Out of all the gear I try throughout the year, there are always a few standouts. I love to look back through the year and share the pieces I’m (still) excited about. Here are my top 6 pieces of gear from 2022, plus some bonus favs from other categories.
Best Activewear of 2022
Arc’teryx Lana merino short sleeve
As soon as I got this, I started wearing it all. the. time. It’s just a basic merino performance t-shirt, but it does it so well. The Lana tee is similar to my beloved Tracksmith harrier tees, but fits looser and longer. I’m loving the fit and the feel!
The North Face ThermoBall booties
Ok, technically I bought these at the very end of 2021, but I didn’t get a chance to fully use and appreciate them in that short amount of time. Since then, these puffy booties have become serious workhorses. I wear them everywhere!
Arc’teryx Taema sun hoody
A good sun shirt is a key part of any mountain/desert wardrobe. I sized up in the Taema for a breezy fit for hot days. I haven’t published a review yet since it’s winter, but I’ve been really happy with the fit, feel, and durability. Even after 4 days of hiking with my fully loaded pack (I wore it every single day!), this top still looks brand new. In the photo, I’m on day 3 of my trip, at the bottom of the Grand Canyon.

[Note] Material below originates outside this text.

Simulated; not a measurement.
{"formula": "Ba8W3Re2O24", "space_group": "R-3m", "property": "plasma frequency and Fermi velocity", "method": {"name": "r²SCAN", "program": "The DFT code and BoltzTraP2 26.3.1", "known_error": "In our tests on 28 metals, its plasma frequencies missed the measured ones by 13% in the median and were mostly too high, most of all in the magnets Fe and FeSn, at 1.7 and 2.6 times the measured."}, "notes": ["BoltzTraP2 interpolated the bands from 111 irreducible k-points. The sums over the Fermi surface are at 300 K, without spin–orbit coupling. The plasma frequency is Drude's, unscreened. All electrons are taken to have one mean free path λ, which isn't calculated. Correlations that make electrons heavier are left out."], "caution": "Some of these results are doubtful; see the notes after them.", "structure": {"cell": {"a": 5.742, "c": 57.179}, "sites": [["Ba", "6c", 0, 0, 0.1493], ["Ba", "6c", 0, 0, 0.2288], ["Ba", "6c", 0, 0, 0.3151], ["Ba", "6c", 0, 0, 0.385], ["W", "3a", 0, 0, 0], ["W", "6c", 0, 0, 0.0826], ["Re", "6c", 0, 0, 0.4608], ["O", "18h", 0.1544, 0.8456, 0.4778], ["O", "18h", 0.1588, 0.8412, 0.9314], ["O", "18h", 0.1594, 0.8406, 0.019], ["O", "18h", 0.1632, 0.8368, 0.5589]], "relaxed_in": "r²SCAN", "starting_structure": "a calculated one from the Materials Project"}, "values": {"plasma_frequency_eV": 0.39, "rms_fermi_velocity_1e5_m_per_s": 0.66, "resistivity_times_mean_free_path_1e-16_ohm_m2": 245, "lowest_plasma_frequency_eV": 0.07, "highest_plasma_frequency_eV": 0.48, "resistivity_times_mean_free_path_along_best_axis_1e-16_ohm_m2": 165, "resistivity_times_mean_free_path_along_worst_axis_1e-16_ohm_m2": null}, "ground_state": {"method": "r²SCAN", "program": "dft", "energy_above_hull_meV_per_atom": 48, "magnetic_order": "none"}, "notes_on_the_results": {"notes": ["The plasma frequency is 0.48 eV in the ab plane and 0.07 along c, with a root mean square of 0.39. On their own k-mesh, these sums have 0.20 states per eV and atom at the Fermi level.", "The resistivity times λ is 165 × 10⁻¹⁶ Ω m² in the ab plane and 6200 along c, with a harmonic mean of 245. A product of over 999 isn't given as a value, since it is only rough, and the k-mesh's noise can make it far too low.", "A plasma frequency under 0.2 eV may be mostly the k-mesh's noise.", "In this method it has few carriers, whose number rests on a slight overlap of the bands, so these figures are only rough."]}, "run_times": {"this_property": ["r²SCAN single point with band energies, 5 runs (37 atoms, 100 k-points): from 16 s (bands at 20 k-points) to 1.9 min (bands at 320 k-points) on 16 vCPUs (AMD EPYC), summing to 4.9 min.", "BoltzTraP2, band interpolation and Boltzmann transport, 3 runs (37 atoms, 11 bands): from 2 s (49 irreducible k-points) to 4 s (111 irreducible k-points) on 4 vCPUs (AMD EPYC), summing to 9 s.", "Together these used 78 vCPU-minutes."]}}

Athleta elation flare pant
ICYMI, flares are back with a vengeance. My favorite take on flares so far is Athleta’s elations. The lightweight fabric feels great to wear, and their petite fit gives us shorties a true flare silhouette. I wear these primarily for casual use, but they’ve made a few appearances at yoga class, too.
Tracksmith downeaster crew
There’s a bit of a theme here: I’m growing awfully fond of loose-fitting shirts. Comfortable for casual wear and running alike, the downeaster is a cozy thermal-weight top that has been serving me so well in cold weather.
Chacos Z/1 sandals
I finally did it. After years of swearing I’d never succumb to the obligatory footwear of outdoor granola gals, I bought some Chacos. I have to swallow my pride and admit that my Chacos really are the bee’s knees. I had a pair of Bedrock sandals, but I didn’t like them as much and ended up selling them in favor of my Chacos. Yes, the heavier weight is a trade-off, but the support for my high arches and the ability to wear them with socks (useful for camp!) were the ultimate selling points. With apologies to my younger self.

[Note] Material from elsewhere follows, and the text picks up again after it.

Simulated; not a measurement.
{"formula": "PbMnPa2O8", "space_group": "Cmmm", "property": "band gap", "method": {"name": "HSE06, without phonons or spin–orbit coupling, but for the values that name the coupling", "program": "dft", "known_error": "In our tests on 44 magnetic insulators of 3d metals, HSE06 missed the measured gap, mostly an edge of absorption, by 0.7 eV on average, and was usually too wide."}, "notes": ["Whether the gap is direct is judged in the zone of the magnetic cell, which is twice as large as the crystal's primitive cell and folds its bands.", "HSE06 can hold up moments and open a false gap in a compound that is really a metal, as many with one d electron or a mixed valence are.", "That is with the moments along c, and is only an estimate, since a magnet's band edges may be other states in the two methods.", "The remaining notes are on the crystal's structure and ground state.", "Few compounds of Pa have been made, so a missing competing phase is likelier than usual.", "r²SCAN can choose the wrong magnetic order, or give one to a crystal that really has none."], "values": {"band_gap_eV": 0.6, "gap_type": "indirect", "least_direct_gap_eV": 1.19, "band_gap_with_spin_orbit_eV": 0.6}, "structure": {"cell": {"a": 6.931, "b": 7.311, "c": 6.936}, "sites": [["Pb", "2a", 0, 0, 0], ["Mn", "2d", 0, 0, 0.5], ["Pa", "4l", 0, 0.5, 0.2582], ["O", "4i", 0, 0.3219, 0], ["O", "4j", 0, 0.3186, 0.5], ["O", "8o", 0.187, 0, 0.2913]], "relaxed_in": "r²SCAN", "starting_structure": "a calculated one from the Alexandria database"}, "ground_state": {"method": "r²SCAN", "program": "dft", "energy_above_hull_meV_per_atom": 208, "band_gap_eV": 0.12, "band_gap_with_spin_orbit_eV": 0.12, "magnetic_order": "antiferromagnetic"}, "notes_on_the_results": {"notes": ["Spin–orbit coupling doesn't change the gap in r²SCAN on this structure, and so is taken not to change HSE06's.", "The coupling changes the ground state's gap by at most a third, and on average narrows its direct gaps by under a third of the least one, so the bands are taken not to be inverted by it."]}, "run_times": {"this_property": ["HSE06 single point with band energies, 2 runs (24 atoms, 3×3×3 k-mesh, bands at 11 k-points, spin-polarised): 8.0 to 9.6 min each on 16 vCPUs.", "PBEsol+U single point, 2 runs (24 atoms, 8 k-points, spin-polarised): 29 to 37 s each on 4 vCPUs (Intel Xeon).", "PBEsol+U search for the lowest filling of the orbitals (24 atoms, 8 k-points, spin-polarised, light settings): 22 s on 4 vCPUs (Intel Xeon).", "Together these used 4.8 vCPU-hours."]}}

Bonus: Other Favorites from 2022
Besides my activewear buys, here are a couple of other standouts I loved this year.
My Favorite Books This Year
I’ve always been a big reader, and currently I read about 15-30 books every year. Below are my top 3 from this year, in no particular order. If you’re interested in these books, I highly encourage patronizing your local library or independent bookseller! I’ve linked each book to bookshop.org, which is a great way to shop online while supporting independent businesses.
The Sun is a Compass is an adventure memoir and meditation on the vagaries and wonders of wild spaces. It’s free of the ego or naivete that plagues many books in this genre. Caroline Van Emert and her husband, Pat, are bold but grounded, and the scale of their adventure absolutely astounded me. Her reflections are poetic, honest, and thought-provoking. A must-read for any outdoor adventurer!

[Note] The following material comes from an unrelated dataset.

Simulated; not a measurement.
{"formula": "Ba3ZnNb2O9", "space_group": "P-3m1", "property": "effective masses", "method": {"name": "r²SCAN without spin–orbit coupling or phonons, as the bare bands' conductivity masses, averaged over each edge's carriers at 300 K", "program": "The DFT code and BoltzTraP2 26.3.1", "known_error": "In our tests against HSE06 with spin–orbit coupling, r²SCAN's mean masses were 8% off for the electrons of 12 semiconductors and 13% off for the holes of nine, which were mostly too light."}, "notes": ["A carrier's mass is the harmonic mean over directions.", "The distance to the next band is the least at one k-point, among the states within 0.1 eV of the edge.", "The remaining notes are on the crystal's structure and ground state.", "In a wide-gap oxide of Ti, V, Nb, Ta, Mo or W, the gap in r²SCAN is typically 0 to 15% below the measured edge of absorption, by our tests."], "structure": {"cell": {"a": 5.789, "c": 7.11}, "sites": [["Ba", "1a", 0, 0, 0], ["Ba", "2d", "1/3", "2/3", 0.3353], ["Zn", "1b", 0, 0, 0.5], ["Nb", "2d", "1/3", "2/3", 0.8227], ["O", "3e", 0.5, 0, 0], ["O", "6i", 0.1722, 0.8278, 0.6757]], "relaxed_in": "r²SCAN", "starting_structure": "a calculated one from the Materials Project"}, "values": {"electron_mass_mₑ": 1.2, "electron_masses_by_direction_mₑ": {"in the ab plane": 1.0, "along c": 1.8}, "electron_density_of_states_mass_mₑ": 1.2, "effective_density_of_conduction_states_at_300_K_per_cm3": 3.1e+19, "conduction_bottom_at": "Γ", "distance_to_the_next_conduction_band_eV": 0.11, "hole_mass_mₑ": 1.7, "hole_masses_by_direction_mₑ": {"in the ab plane": 1.7, "along c": 1.8}, "hole_density_of_states_mass_mₑ": 4.7, "effective_density_of_valence_states_at_300_K_per_cm3": 2.5e+20, "valence_top_at": "A", "distance_to_the_next_valence_band_eV": 0.0}, "ground_state": {"method": "r²SCAN", "program": "dft", "energy_above_hull_meV_per_atom": 0, "magnetic_order": "none"}, "notes_on_the_results": {"notes": ["Two bands meet at the valence top."]}, "run_times": {"this_property": ["r²SCAN single point with band energies, 2 runs (15 atoms, 4×4×4 k-mesh): 11 s (bands at 40 k-points) and 17 s (bands at 38 k-points) on 4 vCPUs.", "r²SCAN single point with band energies, 4 runs (15 atoms, 4×4×4 k-mesh): from 18 s (bands at 258 k-points) to 26 s (bands at 320 k-points) on 16 vCPUs, summing to 82 s.", "BoltzTraP2, band interpolation and Boltzmann transport (15 atoms, 10 bands, 529 irreducible k-points): 22 s on 4 vCPUs (AMD EPYC).", "Together these used 25 vCPU-minutes."]}}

A survivor of extensive child abuse that left deep scars, What My Bones Know chronicles Stephanie Foo’s journey to finding peace after an extremely tumultuous young adulthood. (If child abuse is a sensitive topic for you, proceed with caution.) She’s wicked funny and approaches her journey with the perfect balance of honesty and self-deprecating, dark humor. Here’s an excerpt I love that gives you a flavor for her style:
“Usually when these people send me compliments affirming my existence and worth, I send back some version of “Oh, pshaw, you’re soooo nice, but I’m actually a fetid sewer marsupial, lolol,” and then I rush to catch my train or chop garlic or respond to my next email.”
And lastly, Ash Davidson’s novel, Damnation Spring, was my favorite fiction book this year. Davidson is a local writer based out of Flagstaff, but her book received national attention. I mostly picked up this book to support a local writer–at first blush, the blurb didn’t sound that exciting to me. But much to my surprise, this book gripped my attention from the first chapter, and I ripped through all 450ish pages in less than a week. Centering around the northern California logging industry in the 1970s, she does an expert job of exploring the nuance of resource extraction and environmental pollution in an intimate, compelling portrait of a working class family.
Girl Meets Dirt treats
I spent about a week on Orcas Island with my mom this summer. One of the best finds was this small business that makes small batch gourmet goods. I’d never had a shrub before, but it’s such a fun alternative to soda or alcohol. And maybe it’s dorky, but jams make excellent gifts! They don’t burden the recipient with clutter and a good jam is such a treat. Try their lemon lavender shrub, rhubarb lavender jam, or the salted apple caramel jam.